The current cost-of-living allowance is unfair

This is the more interesting question. If you accept that, in a regulated market, concessions must be made in order to account for the lack of market pressure, designing those concessions to mirror that market as closely as possible, without providing an unfair advantage, is both crucial and difficult.

The current system allows the Sydney clubs a flat additional concession on top of the current salary cap. They are under no obligation regarding how they spend it, nor is it adjusted as the market changes.

Furthermore, other cities that experience substantial growth in the cost of living, such as Perth, do not have similar concessions. The ad hoc nature of the concession undermines the valid underlying principle: adjusting for cost of living is in the interest of fairness. It’s a fair idea, administered in an unfair way.

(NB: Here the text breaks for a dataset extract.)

Simulation summary

r²SCAN predicts that TlTiHF₆ (P1) has a distance to the next valence band of 1.50 eV. r²SCAN gives calcite CaCO₃ an elastic constant (C11) of 160 GPa, an elastic constant (C12) of 65.8 GPa, an elastic constant (C13) of 60.7 GPa, an elastic constant (C33) of 89.6 GPa, an elastic constant (C44) of 36.0 GPa and an elastic constant (C14) of 21.2 GPa. Measurements on it find a C11 of 146.26 GPa (calcite, single crystal, 298 K), a C12 of 53.9 GPa (calcite), a C13 of 51.1 GPa (calcite), a C33 of 84 GPa (calcite) and a C44 of 33.5 GPa (calcite). r2SCAN+rVV10 predicts that TlBaPS₄ (P2₁/m) has a bulk over shear modulus of 1.76, a longitudinal sound speed of 2.94 km/s, a transverse sound speed of 1.67 km/s, a mean sound speed of 1.85 km/s, a Debye temperature of 185 K and a minimum lattice thermal conductivity of 0.39 W/(m K). r2SCAN+rVV10 shifted to the HSE06 gap predicts that BiSbCl (C2/m) has a refractive index at long wavelengths of 3.72, an electronic permittivity of 13.9, a refractive index at 589 nm of 3.77, a birefringence at long wavelengths of 0.739, a birefringence at 589 nm of 0.522 and an onset of direct absorption at 1 per μm of 1.09 eV. r²SCAN gives LaAg6Al2 (P4/mmm) an electrons per atom (filled shells, La 5d) of 2.2, a band centre from the Fermi level (filled shells, La 5d) of -1.92 eV, an electrons per atom (filled shells, La 4f) of 0.1, a band centre from the Fermi level (filled shells, La 4f) of -1.65 eV, an electrons per atom (filled shells, Ag 4d) of 9.8 and a band centre from the Fermi level (filled shells, Ag 4d) of -4.94 eV. r²SCAN predicts that BaCaSn (P4/nmm) has an electrons per atom (filled shells, Ba 5p) of 6.0, a band centre from the valence band top (filled shells, Ba 5p) of -14.06 eV, an electrons per atom (filled shells, Sn 5s) of 1.7, a band centre from the valence band top (filled shells, Sn 5s) of -6.30 eV, an electrons per atom (filled shells, Sn 5p) of 4.5 and a band centre from the valence band top (filled shells, Sn 5p) of -0.84 eV. r2SCAN+rVV10 predicts that KSb₅S₈ (Pc) has a distance to the next valence band of 0.00 eV. r²SCAN predicts that SrCa₂MgPd (P4/mmm) has a colour CIELAB (L*) of 83, a colour CIELAB (a*) of -1, a colour CIELAB (b*) of 11 and a colour CIELAB (C*) of 11.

Rather than accurately replicating the effect of market pressures, the current salary cap is a band-aid, an inadequate solution virtually guaranteed to alienate stakeholders in other clubs. It is not applied consistently across regions or lists, and thus serves the interest of the Sydney clubs at the expense of other clubs. It does not act as a true market correction, as it is applied selectively.

A better model

A better model for a cost-of living concession would be to adopt a competition-wide salary benchmarking program as part of the next Collective Bargaining Agreement. Players should sign contracts with each club based on an equal salary cap, without any concessions, and then these contracts should be indexed annually to cost of living in the city in which they reside, based on a range of accepted benchmarks.

Clubs would negotiate their whole list to X in total player payments, and submit to the AFL. The AFL would then index each city to publicly-available cost-of-living data. The total player payments at the cheapest city would remain at X, with other cities being adjusted to, for example, 107% of X if the cost of living was 7% higher. Each player’s wage in that city would be 107% of what was negotiated. This ensures the cost of living allowance is applied fairly across all lists and cities.

It’s a bit of an odd contractual arrangement, but so too is the draft and trading. Players would negotiate a guaranteed minimum salary, in the understanding this would be adjusted based on actual market fluctuations.

In adopting a new approach to the cost of living, players across the AFL lists would be fairly compensated, and each club would be equally able to access concessions based on the actual cost-of-living in their city.